Meet Sandy Ding
Degree: BS Psychology ’19
Program Management Support, SAP America
Extracurricular activities: Civic 101 Teaching Assistant, Psi Chi Honor Society in Psychology
What led you to choose your major?
In my introductory psychology courses, I had a great professor who passionate about her field of study and research, and it showed in her teaching. As I took more psychology courses and got to know the department better, it became clear that the Department of Psychology was authentic in its support of student interests and learning. There hasn’t been a psychology course I didn’t enjoy, and I’ve been able to gain different research experiences just by reaching out to faculty. I’ve had a string of excellent professors and academic advisers who have made my experience with psychology an overwhelmingly positive one.
Tell us about any research experiences you’ve had as a Drexel student.
I participated in the STAR Scholars Program the summer of my freshman year, which gave me the opportunity to work closely with Dr. Nancy Raitano Lee in the Learning And Developmental Disabilities Educational Neuropsychology Research (LADDER) Lab. I also spent approximately two years as a research assistant at what is now the Drexel University Center for Weight, Eating and Lifestyle Science (WELL Center), where I worked on studies related to treatment outcomes for eating disorders. Finally, I’m completing a thesis project at the A.J. Drexel Autism Institute, examining expressive language development of children with Autism spectrum disorder in monolingual and bilingual households, under the mentorship of Dr. Diana L. Robins.
How was your co-op experience?
I completed my co-op at SAP, a software company, with the SAP University Alliances and Next-Gen program. When I was applying for co-op, I knew that I wanted an experience that was different from the experiences I gained through research, and I wanted to try out a corporate role, so this position was perfect. I worked with partnering universities to link academia to innovation and provide students and faculty with the resources to succeed in the digital future.
The best part about my co-op was that I was that I was able to leverage the skills I had developed through my psychology coursework and research experiences and apply them to a new context. This position allowed me to learn more about the intersections of technology, business, and education, and understand how psychology fits into the bigger picture. I think it reaffirmed the notion that psychology (and applications of psychology) manifests itself in many different forms. There’s not a standard template for what a psychology co-op should be, and there are many opportunities for psychology students to shape their co-op into a unique experience.
What has made your experience at Drexel special or unique?
My experience at Drexel was definitely made unique by all the opportunities to explore my interests, both academically and professionally. I’ve been able to explore research across many different avenues, experience the corporate world during my co-op, and develop an interest in education and service through my work as a teaching assistant for Civic 101. I had the opportunity to take a variety of courses in topics ranging from Sports Psychology to Database Management Systems. Through all these experiences, I’ve had the guidance of various advisers and faculty who have listened to and supported these interests, rather than trying to convince me to pursue a more traditional path for psychology. Had I been at another university, I don’t know if I would have had such an enriching undergraduate experience.

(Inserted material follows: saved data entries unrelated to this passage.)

TiW(110) [bcc (110)] on mercuric iodide (001), lattice match 2 was studied in ML-r2SCAN+rVV10 with HSE06 band edges (remark: this method failed a lab check), where its Schottky barrier height for electrons equals 0.2 eV. Ca2Rh5GeB2 [P-3m1] was studied in ML-r²SCAN, where its G-modulus equals 83 GPa. Within ML-r2SCAN with HSE06's shift, amorphous GeSiSe (atomic ratio Ge:Si:Se = 5:18:77) (remark: a learned potential made the glass; this method failed a lab check) is found to have an estimated Tauc gap energy ET of 1.8 eV. Within ML-r²SCAN, a neutral S vacancy in Y2S3 [Fddd] (S-rich) is found to have a ΔEf of 4.7 eV. KLuO2 [R-3m] was studied in ML-r²SCAN, where its direction-averaged phonon thermal conductivity of the isotopically pure crystal at 300 K from the Boltzmann transport equation with r2SCAN equals 10 W/m-K. Ti3AlSbO9 [P42nm] was studied in ML-r2SCAN+U and HSE06, where its ε(0) equals 58. Within ML-r2SCAN+rVV10 with HSE06 band edges, the praseodymium oxyiodide (001)/CuRhO2(10-14) heterointerface (remark: 4f levels left out) is found to have a band offset VBM(PrOI) − VBM(CuRhO2) of -1.4 eV. Within ML-HSE06, MgPtTeO6 [P-31c] is found to have an estimated band-gap energy of 3.9 eV.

Q: What does ML-r2SCAN give for Nd2FeO3N in I4mm?
A: The maximum longitudinal piezoelectric coefficient d_33* is 10.9 pC/N.

Task: estimate the ML-r²SCAN+rVV10 and r²SCAN result for NaAl5Te8 in C2.
Answer: maximum longitudinal piezoelectric coefficient d_33* 3.6 pC/N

- rhombohedral Ra6CdZr(BO3)6 (space group R-3, no. 148), 300 K: ML-r²SCAN percentage contribution of four-phonon processes to the scattering of heat-carrying phonons 9.9
- cubic CsGdSe2 (space group Fd-3m, no. 227), 300 K: ML-r²SCAN percentage contribution of four-phonon processes to the scattering of heat-carrying phonons 10.0
- K8Li8SeS7 (space group P1), at 300 K: ML-r2SCAN+rVV10 percentage contribution of four-phonon processes to the scattering of heat-carrying phonons 11.7
- monoclinic Ba3CrTa2O9 (space group C2/m, no. 12), 300 K: ML-r2SCAN+U percentage contribution of four-phonon processes to the scattering of heat-carrying phonons 7.4
- tetragonal Sr4GeP4 (space group P4_2/nmc, no. 137), 300 K: ML-r2SCAN+rVV10 percentage contribution of four-phonon processes to the scattering of heat-carrying phonons 4.21
- cubic ordered Al0.7In0.3As (space group F-43m, no. 216), 300 K: ML-r2SCAN+rVV10 percentage contribution of four-phonon processes to the scattering of heat-carrying phonons 10.6
- orthorhombic SbFeO3 (space group Pnma, no. 62), 300 K: ML-r²SCAN percentage contribution of four-phonon processes to the scattering of heat-carrying phonons 11.6
- orthorhombic K2LaCl5 (space group Pnma, no. 62), 300 K: ML-r2SCAN+rVV10 percentage contribution of four-phonon processes to the scattering of heat-carrying phonons 10.3
- trigonal Cs6HfAg2Se3S6 (space group P31m, no. 157), 300 K: ML-r2SCAN+rVV10 percentage contribution of four-phonon processes to the scattering of heat-carrying phonons 15.7
- orthorhombic Sc2AlMoW2N9 (space group Ama2, no. 40), 300 K: ML-r²SCAN percentage contribution of four-phonon processes to the scattering of heat-carrying phonons 5.63
- rhombohedral Pr3ErO6 (space group R-3, no. 148), 300 K: ML-r2SCAN+U percentage contribution of four-phonon processes to the scattering of heat-carrying phonons 2.55
- tetragonal La2MgIrO6 (space group I4/m, no. 87), 300 K: ML-r²SCAN percentage contribution of four-phonon processes to the scattering of heat-carrying phonons 9.6
- monoclinic P (phosphorus) (space group P2_1/m, no. 11), 300 K: ML-r²SCAN percentage contribution of four-phonon processes to the scattering of heat-carrying phonons 9.8
- orthorhombic Dy2ZrS5 (space group Pnma, no. 62), 300 K: ML-r²SCAN percentage contribution of four-phonon processes to the scattering of heat-carrying phonons 3.36
- orthorhombic BiNi2AlO6 (space group Pmn2_1, no. 31), 300 K: ML-r2SCAN+U percentage contribution of four-phonon processes to the scattering of heat-carrying phonons 2.98
- CdGeS2 (space group Pm), at 300 K: ML-r²SCAN percentage contribution of four-phonon processes to the scattering of heat-carrying phonons 15.4
- monoclinic Ba2YF7 (space group P2_1/c, no. 14), 300 K: ML-r²SCAN percentage contribution of four-phonon processes to the scattering of heat-carrying phonons 10.2
- InPS4 (space group P-1), at 300 K: ML-r2SCAN+rVV10 percentage contribution of four-phonon processes to the scattering of heat-carrying phonons 11.6
- triclinic Sn2MoO7 (space group P-1, no. 2), 300 K: ML-r2SCAN+rVV10 percentage contribution of four-phonon processes to the scattering of heat-carrying phonons 5.72
- trigonal Ca2PdPt2O8 (space group P3m1, no. 156), 300 K: ML-r²SCAN percentage contribution of four-phonon processes to the scattering of heat-carrying phonons 3.98
- triclinic PrBi7In8O24 (space group P1, no. 1), 300 K: ML-r²SCAN percentage contribution of four-phonon processes to the scattering of heat-carrying phonons 12.6
- PbSi2O5 (space group Pmn21), at 300 K: ML-r²SCAN percentage contribution of four-phonon processes to the scattering of heat-carrying phonons 15.4
- monoclinic Ag6Ge2SiS9 (space group Cc, no. 9), 300 K: ML-r2SCAN+rVV10 percentage contribution of four-phonon processes to the scattering of heat-carrying phonons 30.9
- monoclinic TiTl18Zn3Se3O23 (space group P2, no. 3), 300 K: ML-r²SCAN percentage contribution of four-phonon processes to the scattering of heat-carrying phonons 18.7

Why would you recommend your degree program at Drexel?
The psychology program at Drexel is excellent! The faculty and staff are approachable and supportive of students’ interests. We have mentorship programs designed to connect faculty and students and to allow students to learn more about current research. If you aren’t interested in research, that’s perfectly fine! The psychology program has a diverse offering of coursework for those who are interested in other aspects of psychology.
Drexel’s psychology program doesn’t attempt to put students into boxes, but rather, allows students to explore their interests and cultivate their academic and professional goals. Above all, the value of the psychology program is in the people. The psychology program truly is a place that cultivates a network of collegiality and collaboration.